In a May 23 follow-up post on Sotheby’s website, Will Fenstermaker, a senior editor at Sotheby’s New York, listed The First Sales With Our New BP [Buyer’s Premium], starting with “Master Paintings” in New York. I’ll leave it to you to analyze the results of that sale, which are “inclusive of Sotheby’s Buyer’s Premium and Overhead Premium, and exclusive of any applicable taxes and costs, unless otherwise noted.” (Estimates are for hammer prices only, not the final price, to which those charges are added.)
If there is no “Lot Sold” price at the end of a painting’s entry, it means that it failed to sell because the bidding fell short of the reserve.
I had wrongly suspected that this move by Sotheby’s might have been its way of pressing its advantage after Christie’s experienced a reputational hit from the shocking hack attack. But in response to my emailed query, Derek Parsons, Sotheby’s vice president for communications, discredited that interpretation:
I want to make clear that the changes to Sotheby’s fee structure were announced on February 1 and have no connection whatsoever to this recent incident. The new fee structure went into effect on May 20, but has been planned for months.
That said, Sotheby’s clearly indicated in a recent press release that it believes the new fee structure will give it a competitive advantage: In its announcement of the planned July 17 sale of an 11-foot-tall, 20-foot-long fossil, which it claims is “the finest Stegosaurus specimen to come to market,” it noted that Sotheby’s “new simplified commission structure” makes it “easier to calculate fees and more accessible to buy in Sotheby’s auctions than at any other international auction house.
The big question (as yet unanswered) is whether the fee adjustments at Sotheby’s will cause Christie’s to revise its own pricing structure. There used to be a “leapfrog effect” (described by me here), whereby one house would respond in kind to changes made by the other.
Right now, Christie’s buyers premium in New York (effective Apr. 17, 2023) remains at 26% of the hammer price of each lot up to and including £800,000/US$1,000,000; plus 21% of the hammer price from £800,001/US$1,000,001 up to and including £4,500,000/US$6,000,000 and 15% from £4,500,001/US$6,000,001 and above.
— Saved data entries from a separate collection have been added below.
First-principles data

1. Ag$_{3}$VSe$_{2}$S$_{2}$ in #35, (010) surface plane, terminated by a half layer of Ag, with S beneath, from the bulk band edges: hybrid DFT (HSE06) CBM depth below vacuum 5.18 eV
2. Zr$_{2}$Pt$_{2}$GaBi in #122, (001) surface plane, Zr$_{2}$GaBi-terminated, with 2 Pt beneath, from the bulk band edges: DFT (r2SCAN) CBM depth below vacuum 3.16 eV
3. PdP$_{2}$O$_{6}$ in #53, (010) surface plane, terminated by a half layer of Pd, with 2 O beneath, from the bulk band edges: hybrid DFT (HSE06) CBM depth below vacuum 4.38 eV
4. AgGaTeS in #24, (101) surface plane, Ag-terminated, with S beneath, from the bulk band edges: hybrid DFT (HSE06) CBM depth below vacuum 4.18 eV
5. MgZnSi2P4 in I-4, (101) surface, ending in half a plane of P over Mg, from the bulk band edges: DFT (r2SCAN) CBM depth below vacuum 3.36 eV
6. Zn4SeS3 in R3m, (11-20) surface, ending in Zn4SeS3 over Zn4SeS3, from the bulk band edges: DFT (r2SCAN) CBM depth below vacuum 3.79 eV
7. CaMn2P2 in I4/mmm, (103) surface, ending in Mn over P, from the bulk band edges: DFT (r2SCAN) CBM depth below vacuum 3.44 eV
8. ZnBeSe2 in Cm, (30-1) surface, ending in Se over Zn2Be2Se3, from the bulk band edges: DFT (r2SCAN) CBM depth below vacuum 2.93 eV
9. titanium trisulfide (TiS$_{3}$) in #11, (001) surface plane, terminated by 2 S, with Ti beneath, from the bulk band edges: hybrid DFT (HSE06) CBM depth below vacuum 4.74 eV
10. scheelite-type ScVO4 in I41/a, (112) surface, ending in O over 2 O, from the bulk band edges: DFT (r2SCAN) CBM depth below vacuum 5.14 eV
11. NaCu(SO$_{4}$)F in #15, (100) surface plane, O-terminated, with O and NaCuSF beneath, from the bulk band edges: DFT (r2SCAN) CBM depth below vacuum 5.64 eV
12. Ag$_{2}$Al$_{2}$Te$_{3}$Se in #5, (110) surface plane, Se-terminated, with Al beneath, from the bulk band edges: r2SCAN+rVV10 CBM depth below vacuum 3.92 eV
13. Na$_{3}$CoO$_{3}$ in #2, (100) surface plane, Na-terminated, with Na and 2 O beneath, from the bulk band edges: hybrid DFT (HSE06) CBM depth below vacuum 0.28 eV
14. BiCr$_{3}$(BO$_{3}$)$_{4}$ in #155, (11$\bar{2}$3) surface plane, terminated by 2 O, with a half layer of O, B (out of BO) and 2 Cr beneath, from the bulk band edges: r2SCAN+U CBM depth below vacuum 3.15 eV
15. SRO (SrRuO$_{3}$) in #8, (20$\bar{1}$) surface plane, Sr-terminated, with O beneath, from the bulk band edges: DFT (r2SCAN) CBM depth below vacuum 2.37 eV
16. iron(III) antimonate (FeSbO$_{4}$) in #65, (010) surface plane, O-terminated, with FeSbO$_{2}$ beneath, from the bulk band edges: hybrid DFT (HSE06) CBM depth below vacuum 5.58 eV
17. manganese tetrafluoride (MnF$_{4}$) in #88, (211) surface plane, F-terminated, with F and 3 F beneath, from the bulk band edges: hybrid DFT (HSE06) CBM depth below vacuum 7.34 eV
18. KZnAs in P63/mmc, (0001) surface, ending in half a plane of K over ZnAs, from the bulk band edges: r2SCAN+rVV10 (remark: The ionisation energy lies outside the usual range, so it may be wrong) CBM depth below vacuum 0.17 eV
19. Mg$_{5}$TeSe$_{4}$ in #119, (1110) surface plane, Mg$_{5}$TeSe$_{4}$-terminated, with Mg$_{5}$TeSe$_{4}$ beneath, from the bulk band edges: r2SCAN+rVV10 CBM depth below vacuum 3.37 eV
20. CaAlSiH in P3m1, (10-10) surface, ending in AlH over Si, from the bulk band edges: DFT (r2SCAN) CBM depth below vacuum 4.80 eV
21. antimony(III) sulfide (Sb$_{2}$S$_{3}$) in #12, (20$\bar{1}$) surface plane, SbS-terminated, with SbS and S beneath, from the bulk band edges: r2SCAN+rVV10 CBM depth below vacuum 3.73 eV
22. pyrite-type platinum diphosphide in #205, (110) surface plane, P-terminated, with Pt$_{2}$P$_{2}$ beneath, from the bulk band edges: DFT (r2SCAN) CBM depth below vacuum 4.18 eV
23. PdSe2O5 in C2/c, (310) surface, ending in Se (out of SeO2) over 2 O, O, 2 O (out of SeO2) and Pd2Se2, from the bulk band edges: r2SCAN+rVV10 CBM depth below vacuum 4.16 eV
24. LiCa$_{3}$OsO$_{6}$ in #167, (10$\bar{1}$1) surface plane, terminated by a half layer of LiCa, with O beneath, from the bulk band edges: hybrid DFT (HSE06) CBM depth below vacuum 2.14 eV
25. PbP$_{7}$ in #14, (100) surface plane, P-terminated, with P and Pb beneath, from the bulk band edges: hybrid DFT (HSE06) CBM depth below vacuum 4.26 eV
26. HfGe$_{2}$O$_{6}$ in #15, (110) surface plane, O-terminated, with O and Hf beneath, from the bulk band edges: hybrid DFT (HSE06) CBM depth below vacuum 2.48 eV
27. SnGeTe$_{2}$ in #62, (100) surface plane, terminated by a half layer of Te, with Ge, Sn, a half layer of Te, 2 Te, Sn, Ge, Ge, Sn, 2 Te and 2 Te beneath, from the bulk band edges: hybrid DFT (HSE06) CBM depth below vacuum 4.31 eV
28. InAlCl$_{4}$ in #62, (001) surface plane, terminated by 2 Cl, with In, Al and Cl beneath, from the bulk band edges: hybrid DFT (HSE06) CBM depth below vacuum 2.19 eV
29. CaGeN2 in I-42d, (110) surface, ending in N over CaGe, from the bulk band edges: hybrid DFT (HSE06) CBM depth below vacuum 0.94 eV
30. defect chalcopyrite zinc indium selenide, (100) surface plane, Se-terminated, with Se and ZnIn$_{2}$ beneath, from the bulk band edges: hybrid DFT (HSE06) CBM depth below vacuum 4.97 eV
31. stannite-type Cu$_{2}$ZnSiTe$_{4}$, (110) surface plane, terminated by a half layer of Cu$_{2}$Te$_{2}$, with ZnSiTe$_{2}$ beneath, from the bulk band edges: r2SCAN+rVV10 CBM depth below vacuum 4.42 eV
32. Nd$_{2}$HgO$_{4}$ in #12, (001) surface plane, O-terminated, with Hg beneath, from the bulk band edges: hybrid DFT (HSE06) (remark: 4f levels left out) CBM depth below vacuum 3.13 eV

Simulation summary

[LDA] Hf3C2N (space group Immm): density of states within about 0.4 eV of the Fermi level = 0.182 states/eV per atom
[PBE] InGaCuO4 (space group R3m), neutral O vacancy (next to 1 Ga), 28-atom supercell (remark: doubtful): density of states within about 0.4 eV of the Fermi level = 0.330 states/eV per atom, spin polarisation near the Fermi level = -33.48 %
[PBE+D3(BJ)] TiVS4 (space group P-3m1), neutral Ti vacancy, 24-atom supercell at -2.4% (0001) epitaxial strain: density of states within about 0.4 eV of the Fermi level = 0.623 states/eV per atom
[BLYP] ZrTiN2 (space group R-3m): density of states within about 0.4 eV of the Fermi level = 0.414 states/eV per atom
[PBEsol] Mg3Ru2 (space group P4132): density of states within about 0.4 eV of the Fermi level = 0.507 states/eV per atom
[PBE] Sn3Ge3Si2 (space group P3m1): density of states within about 0.4 eV of the Fermi level = 0.087 states/eV per atom
[r²SCAN] WTi5C6 (space group P-1), Cl substituting for C (next to 4 Ti and 2 W), 1-in-18 replacement: density of states within about 0.4 eV of the Fermi level = 0.250 states/eV per atom
[PBEsol] HfNbGe4 (space group F222): density of states within about 0.4 eV of the Fermi level = 0.302 states/eV per atom
[r²SCAN+D3(BJ)] NbWSSe3 (space group P3m1), Ta substituting for W, 1-in-4 replacement (remark: doubtful): density of states within about 0.4 eV of the Fermi level = 0.452 states/eV per atom
[PBE] Zr2Ti2GaAl3 (space group P2/m): density of states within about 0.4 eV of the Fermi level = 0.799 states/eV per atom, energy of mixing from Ti4GaAl3 and Zr4GaAl3 in the Pmmm structure = 34.51 meV/atom
[PBEsol] Ba3SrBiSb (space group Imm2): density of states within about 0.4 eV of the Fermi level = 0.557 states/eV per atom, energy of mixing from Ba4BiSb and Sr4BiSb in the I4mm structure = -6.767 meV/atom
[PBEsol] W2C (space group Pbcn), neutral C vacancy, 24-atom supercell: density of states within about 0.4 eV of the Fermi level = 0.480 states/eV per atom
[r²SCAN] Nb2CN (space group Pm): density of states within about 0.4 eV of the Fermi level = 0.340 states/eV per atom
[r²SCAN] Co3PtGeSi3 (space group R3), Ga substituting for Co, 8.33% Ga: density of states within about 0.4 eV of the Fermi level = 0.420 states/eV per atom
[PBE] AgCuAl2 (space group P4mm), Au substituting for Ag, 1-in-8 replacement: density of states within about 0.4 eV of the Fermi level = 0.391 states/eV per atom
[PBE] SrAl3Ga (space group I-4m2): density of states within about 0.4 eV of the Fermi level = 0.261 states/eV per atom, energy of mixing from SrAl4 and SrGa4 in the I4/mmm structure = 11.48 meV/atom
[PBE] WSiC2 (space group P3m1), Sc substituting for W (site 1 of 3), 8.33% Sc-doped: density of states within about 0.4 eV of the Fermi level = 0.348 states/eV per atom
[PBEsol] Pd6Si2Ge (space group P-6): density of states within about 0.4 eV of the Fermi level = 0.222 states/eV per atom, shear modulus (Hill average) = 52.48 GPa, Young's modulus (Hill average) = 144.1 GPa, highest zone-centre vibration of the computed cell = 370.6 cm⁻¹, energy of mixing from Pd2Si and Pd2Ge in the P-62m structure = -13.75 meV/atom
[PBEsol] HfMoCo4 (space group F-43m), neutral Co-on-Mo antisite, 24-atom cell: density of states within about 0.4 eV of the Fermi level = 1.564 states/eV per atom, spin polarisation near the Fermi level = -15.92 %, net spin moment of the cell = 10.04 μB, largest spin moment on one atom = 1.461 μB
[PBE+D3(BJ)] ZrPtS2Se2 (space group P-3m1), Sb substituting for Se (next to 3 Zr), 1-in-16 replacement: density of states within about 0.4 eV of the Fermi level = 0.180 states/eV per atom
[PBEsol] NbRu2Al (space group Fm-3m), Zn substituting for Al, 1-in-8 replacement: density of states within about 0.4 eV of the Fermi level = 0.271 states/eV per atom
[r²SCAN] ScZrGa2Ge2 (space group C2), Hf substituting for Sc, 1-in-6 replacement: density of states within about 0.4 eV of the Fermi level = 0.397 states/eV per atom
[rev-vdW-DF2] TiMoSe2Te2 (space group P3m1), Br substituting for Te (next to 3 Ti), 1-in-8 replacement: density of states within about 0.4 eV of the Fermi level = 0.462 states/eV per atom
[PBE+D3(BJ)] Pt3TeSe5 (space group P3m1), P substituting for Se (site 2 of 5), 1 in 20: density of states within about 0.4 eV of the Fermi level = 0.291 states/eV per atom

And in late-breaking news: Zachary Small of the NY Times reported yesterday online (but not in yesterday’s or today’s hardcopy) that “Christie’s said Thursday that it had alerted the Federal Bureau of Investigation and the British police about the cyberattack that hobbled its website earlier this month, and began telling clients what types of personal data had been compromised. The company said in an email to clients that neither their financial data nor any information about their recent sales activity had been exposed in the hack. But it said that some personal data from clients’ identification documents had been compromised….In its email to clients, Christie’s urged people to check their accounts for any unusual activity and wrote that it would be offering them ‘complimentary identity theft protection and monitoring services.'”
In response to my query, a Christie’s spokesperson confirmed Small’s account, adding that the complimentary identity theft protection and monitoring services would be of one-year duration.